By: Andrea Moyer
Have you ever wondered why November 11th has been designated as Veteran’s Day? What is the history behind this special commemorative occasion? Following are a few facts:
World War I ended on the 11th hour of the 11th day of the 11th month of the calendar year
Veteran’s Day is different from Memorial Day, which is a day to reflect and remember those who lost their lives in service to their country. Originally called Armistice Day, Veteran’s Day commemorates the signing of the agreement that ended World War I at 11:00 a.m., November 11, 1918.
So Why the Poppy?
According to scientists, the poppy flourished in Europe, particularly in France and Belgium, after World War I. They believe that it was because of the soil becoming enriched with lime from the rubble left by the war. The poem “In Flanders Fields” was written by Lieutenant Colonel John McCrae, MD and mentions the flourishing red poppy. The bloom of this flower came to symbolize the blood shed during the battle. One September 27, 1920, it became the official flower of the American Legion and is meant to memorialize the soldiers who fought and died during the war.
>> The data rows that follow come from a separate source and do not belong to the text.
Formula; Space group; Case; Functional; Result
HgZrS3(001) surface; Pnma; -; ML-DFT (r2SCAN); meta-GGA (r2SCAN) adsorption energy for *H 0.84 eV
Cr3Mo2Ge3; P63/mcm; (0001) surface; an ML model of the study of adsorption in HSE06 (starting from r2SCAN's structures); adsorption energy E_ads of H at the HSE06 level -0.78 eV
Ru2NbLa(104) surface; P4/mmm; -; ML-RPBE; RPBE ΔE_ads(*Cl) -2.24 eV
MnPaB3(010) surface; Cmcm; -; ML-RPBE; RPBE ΔE_ads(*H) -0.42 eV
WSnCu6Se8(100) surface; F-43m; -; ML-RPBE; RPBE ΔE_ads(*H) 0.51 eV
Ni5Pt7; Cmmm; (150) surface; ML-RPBE; RPBE ΔE_ads(*H) -0.37 eV
Ga2TiMgB3(110) surface; I4mm; -; ML-RPBE; RPBE ΔE_ads(*H) -0.50 eV
Rh; Fm-3m; (111) surface; ML-RPBE; RPBE ΔE_ads(*H) -0.41 eV
Pd2NiBiP3(0001) surface; P3m1; -; ML-DFT (r2SCAN); r²SCAN adsorption energy of CH3 0.51 eV
HfGe2N(100) surface; Cmmm; -; an ML model of the study of adsorption in HSE06 (starting from r2SCAN's structures); adsorption energy E_ads of H at the HSE06 level -0.39 eV
GaY5Ca2Se3O8(111) surface; Cc; -; an ML model of the study of adsorption in HSE06 (starting from r2SCAN's structures); adsorption energy E_ads of H at the HSE06 level 0.04 eV
SmScAl; Pnma; (101) surface; ML-RPBE; RPBE ΔE_ads(*N) -2.52 eV
ScCeRb2S4(001) surface; P2/m; -; an ML model of the study of adsorption in HSE06+D4 (starting from r2SCAN's structures); OH adsorption energy (HSE06+D4) -0.78 eV
Sn2GaGd(010) surface; Cmcm; -; an ML model of the study of adsorption in HSE06 (starting from r2SCAN's structures); adsorption energy E_ads of C at the HSE06 level 3.45 eV
BaAg2SiS4; I222; (010) surface; an ML model of the study of adsorption in HSE06+D4 (starting from r2SCAN's structures); HCOO adsorption energy (HSE06+D4) -0.66 eV
Rb2AuAsS4; P21/m; (10-1) surface; ML-BEEF-vdW, on RPBE's structures; E_ads(O) from BEEF-vdW 1.77 eV
MnSO4(110) surface; P2/c; -; an ML model of the study of adsorption in HSE06 (starting from r2SCAN's structures); HSE06 adsorption energy of H2O -0.91 eV
Bi4GeS7; P-3m1; (01-11) surface; ML-RPBE; RPBE ΔE_ads(*H) 0.37 eV
Ti5Sb3P(10-10) surface; P63/mcm; -; an ML model of the study of adsorption in HSE06+D4 (starting from r2SCAN+rVV10's structures); CO adsorption energy (HSE06+D4) -2.10 eV
SnMgP2(100) surface; I-4; -; ML-RPBE; ΔE_OH* (RPBE) -0.61 eV
Ti5Ge3C(10-11) surface; P63/mcm; -; ML-RPBE; RPBE ΔE_ads(*N) -1.68 eV
Ba2SiB2F14(011) surface; P-1; -; ML-RPBE; RPBE ΔE_ads(*H) 1.71 eV
HfAgGe2; P4/nmm; (112) surface; ML-RPBE; ΔE_CO* (RPBE) -0.97 eV
EuMo6S8; R-3; (8-3-52) surface; an ML model of the study of adsorption in HSE06 (starting from r2SCAN's structures); adsorption energy E_ads of S at the HSE06 level -0.15 eV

A poppy worn in remembrance should be positioned at eleven o’clock on the right side of the person wearing it. The red part of the poppy represents the blood of all those who gave their lives. The black represents the mourning of those whose loved ones did not return home from war. The green leaf represents the grass and crops growing in the aftermath of war and symbolizes future prosperity.
This Veteran’s Day, show your support. Don’t forget to wear a poppy and thank a veteran!